Problems to work on:
a) What does the article on the school budget cuts say on these points?
(i) What is the property tax rate per $100 of assessed value under the new plan?
(ii) Who must review the new plan before it is adopted?
(iii) How much did borough officials suggest the board take out of its surplus when the district budget was defeated two years ago?
b) Which people are mentioned by name in the article on the school budget cuts, and what title or role does it give each one? List them all.

Provided text:
$37,000
cut from budget proposal
School board targets personnel.
Friday, May 06, 2005 By ANDREA EILENBERGER
The Express-Times
WASHINGTON -- School board and borough
officials agreed on $37,000 in cuts to the recently defeated
school budget.
The new plan brings the property tax rate
to 93.7 cents per $100 of assessed value, which is 1 cent
lower than it would have been under the defeated plan,
Superintendent Lance Rosza said.
It eliminates one part-time preschool
teacher and makes one full-time social worker part time but
does not affect academic programs, he said.
"We could have cut money from programs,
but that would have negatively impacted the students," he
said. "It's always difficult when you have to cut money, but
there was little else to look at besides
personnel."
Under the new plan, a resident who owns a
home at the borough's average assessed value of $141,000
will pay $14 less in school taxes than they would have under
the defeated plan. A resident whose home is assessed at the
borough average could expect to pay $1,321 in school taxes
next year. Under the board's defeated plan, the same
resident would have paid $1,335.
After voters turned down the board's
$6,993,751 plan, Rosza and several board members met with
municipal officials to determine where cuts were possible.
Borough officials recommended cutting a total of $37,000 and
were open to board members' suggestions as to where to make
the cuts, Rosza said.
The county superintendent of schools now
must review the new plan before it is adopted. The district
will save $36,600 with the personnel cuts and plans to save
another $400 in heating and electricity costs.
"The board made some suggestions, and
these are what we agreed to," borough Manager Richard Sheola
said at Tuesday night's council meeting.
School board president Donna Golda said
when the district budget was defeated two years ago, borough
officials suggested the board take $76,000 out of its
surplus.
"Sometimes that's the easy way to do it,
but they understood that this year we just couldn't do
that," Golda said. "They were very understanding of our
predicament."
State legislation passed in 2004 limits
the amount of a district's surplus, and it is capped at
about 2 percent for 2005-06 budgets.
Reporter Andrea Eilenberger can be reached at
908-475-8044 or by e-mail at aeilenberger@express-times.com.
© 2005 The Express-Times. Used with
permission.

Source material:
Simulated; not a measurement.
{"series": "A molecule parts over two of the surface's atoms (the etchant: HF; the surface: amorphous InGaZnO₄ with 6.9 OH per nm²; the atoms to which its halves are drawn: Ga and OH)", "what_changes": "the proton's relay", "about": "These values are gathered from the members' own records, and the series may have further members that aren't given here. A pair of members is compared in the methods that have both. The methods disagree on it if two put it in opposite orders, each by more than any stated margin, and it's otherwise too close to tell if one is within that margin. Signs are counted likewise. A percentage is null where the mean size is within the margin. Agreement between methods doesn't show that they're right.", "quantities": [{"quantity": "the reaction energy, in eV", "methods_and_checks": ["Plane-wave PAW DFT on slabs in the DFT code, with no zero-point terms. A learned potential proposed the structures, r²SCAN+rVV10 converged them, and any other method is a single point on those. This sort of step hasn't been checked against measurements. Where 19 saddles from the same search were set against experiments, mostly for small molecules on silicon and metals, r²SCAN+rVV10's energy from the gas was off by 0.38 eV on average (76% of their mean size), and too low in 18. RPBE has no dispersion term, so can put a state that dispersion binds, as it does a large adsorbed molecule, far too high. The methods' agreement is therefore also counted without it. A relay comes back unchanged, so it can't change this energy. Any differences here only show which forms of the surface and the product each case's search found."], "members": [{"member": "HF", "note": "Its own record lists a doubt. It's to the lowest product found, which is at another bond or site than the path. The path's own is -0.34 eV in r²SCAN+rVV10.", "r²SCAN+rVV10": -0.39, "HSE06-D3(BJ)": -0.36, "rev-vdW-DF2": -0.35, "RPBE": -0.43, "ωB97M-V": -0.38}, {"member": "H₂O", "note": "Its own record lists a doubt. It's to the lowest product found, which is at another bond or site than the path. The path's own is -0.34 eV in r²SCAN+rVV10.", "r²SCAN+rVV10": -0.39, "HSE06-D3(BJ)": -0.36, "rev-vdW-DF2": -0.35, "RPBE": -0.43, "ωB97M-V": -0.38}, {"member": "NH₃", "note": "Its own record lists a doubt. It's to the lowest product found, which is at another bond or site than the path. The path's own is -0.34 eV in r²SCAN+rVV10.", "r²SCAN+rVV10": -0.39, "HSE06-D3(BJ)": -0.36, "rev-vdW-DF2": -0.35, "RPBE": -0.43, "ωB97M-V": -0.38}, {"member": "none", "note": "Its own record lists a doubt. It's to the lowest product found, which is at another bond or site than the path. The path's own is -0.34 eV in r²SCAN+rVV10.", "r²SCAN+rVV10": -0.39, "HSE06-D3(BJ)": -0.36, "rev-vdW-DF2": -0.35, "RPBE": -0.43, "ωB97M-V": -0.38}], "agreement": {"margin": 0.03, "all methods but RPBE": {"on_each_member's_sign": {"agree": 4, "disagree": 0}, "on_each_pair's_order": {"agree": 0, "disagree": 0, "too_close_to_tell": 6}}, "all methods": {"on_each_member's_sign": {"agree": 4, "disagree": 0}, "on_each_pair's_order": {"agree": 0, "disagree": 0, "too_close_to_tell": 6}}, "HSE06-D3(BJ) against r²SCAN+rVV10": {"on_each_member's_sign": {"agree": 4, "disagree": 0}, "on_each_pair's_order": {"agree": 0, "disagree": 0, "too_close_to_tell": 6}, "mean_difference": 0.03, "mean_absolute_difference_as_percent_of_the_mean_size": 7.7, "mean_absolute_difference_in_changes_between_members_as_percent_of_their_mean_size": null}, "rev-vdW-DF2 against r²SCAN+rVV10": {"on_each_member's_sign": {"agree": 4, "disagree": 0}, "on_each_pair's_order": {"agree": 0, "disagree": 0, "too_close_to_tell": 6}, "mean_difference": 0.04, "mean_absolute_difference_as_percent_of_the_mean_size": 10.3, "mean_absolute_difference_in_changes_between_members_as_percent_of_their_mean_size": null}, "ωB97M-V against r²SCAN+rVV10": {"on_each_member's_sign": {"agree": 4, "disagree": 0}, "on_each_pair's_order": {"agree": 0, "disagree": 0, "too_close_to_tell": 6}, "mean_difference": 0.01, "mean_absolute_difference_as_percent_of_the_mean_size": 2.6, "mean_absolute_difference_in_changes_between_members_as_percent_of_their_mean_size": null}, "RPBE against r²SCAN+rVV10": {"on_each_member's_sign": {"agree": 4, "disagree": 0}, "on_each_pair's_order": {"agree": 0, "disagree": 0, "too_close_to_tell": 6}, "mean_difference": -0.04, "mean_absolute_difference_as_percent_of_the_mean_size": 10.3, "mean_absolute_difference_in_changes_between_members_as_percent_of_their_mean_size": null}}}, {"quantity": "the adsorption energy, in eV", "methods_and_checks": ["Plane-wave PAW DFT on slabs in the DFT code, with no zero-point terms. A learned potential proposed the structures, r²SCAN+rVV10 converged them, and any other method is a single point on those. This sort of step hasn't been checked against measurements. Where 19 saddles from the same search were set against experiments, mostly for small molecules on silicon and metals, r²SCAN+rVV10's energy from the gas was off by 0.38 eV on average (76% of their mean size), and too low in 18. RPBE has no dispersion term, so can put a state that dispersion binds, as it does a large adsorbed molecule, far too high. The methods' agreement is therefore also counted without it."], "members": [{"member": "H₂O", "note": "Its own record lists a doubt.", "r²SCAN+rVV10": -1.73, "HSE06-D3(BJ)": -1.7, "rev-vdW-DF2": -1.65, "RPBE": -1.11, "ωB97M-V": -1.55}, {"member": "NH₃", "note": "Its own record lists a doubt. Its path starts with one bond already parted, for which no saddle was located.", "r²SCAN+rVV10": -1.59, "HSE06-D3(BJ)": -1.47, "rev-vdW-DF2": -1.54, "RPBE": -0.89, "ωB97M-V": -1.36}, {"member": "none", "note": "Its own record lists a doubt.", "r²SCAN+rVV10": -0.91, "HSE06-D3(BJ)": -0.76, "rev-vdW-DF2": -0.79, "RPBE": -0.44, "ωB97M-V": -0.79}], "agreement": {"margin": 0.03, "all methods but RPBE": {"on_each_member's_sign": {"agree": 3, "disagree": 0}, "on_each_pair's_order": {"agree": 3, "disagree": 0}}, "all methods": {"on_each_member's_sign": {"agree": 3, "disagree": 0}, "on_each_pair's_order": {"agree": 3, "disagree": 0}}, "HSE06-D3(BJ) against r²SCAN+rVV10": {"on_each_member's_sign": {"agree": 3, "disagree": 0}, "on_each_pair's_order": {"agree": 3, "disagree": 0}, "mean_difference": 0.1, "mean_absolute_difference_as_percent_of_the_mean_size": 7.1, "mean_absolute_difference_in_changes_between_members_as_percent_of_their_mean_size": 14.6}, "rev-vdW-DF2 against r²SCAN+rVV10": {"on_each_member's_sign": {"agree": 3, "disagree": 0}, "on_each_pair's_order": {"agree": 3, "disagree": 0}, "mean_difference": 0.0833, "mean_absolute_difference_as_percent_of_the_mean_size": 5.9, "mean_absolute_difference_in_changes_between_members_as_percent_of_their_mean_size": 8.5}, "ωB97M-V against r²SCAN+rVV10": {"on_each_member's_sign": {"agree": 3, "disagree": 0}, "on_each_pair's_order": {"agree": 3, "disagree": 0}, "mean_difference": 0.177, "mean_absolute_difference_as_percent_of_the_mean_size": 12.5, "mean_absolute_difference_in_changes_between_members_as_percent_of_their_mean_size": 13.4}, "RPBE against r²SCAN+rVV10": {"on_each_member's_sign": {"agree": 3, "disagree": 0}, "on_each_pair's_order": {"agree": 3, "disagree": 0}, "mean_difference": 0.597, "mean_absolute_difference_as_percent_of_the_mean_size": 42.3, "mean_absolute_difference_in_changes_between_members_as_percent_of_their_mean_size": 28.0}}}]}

Expected results:
a)
(i) 93.7 cents
(ii) The county superintendent of schools
(iii) $76,000

b)
- Andrea Eilenberger: reporter
- Lance Rosza: superintendent
- Richard Sheola: borough manager
- Donna Golda: school board president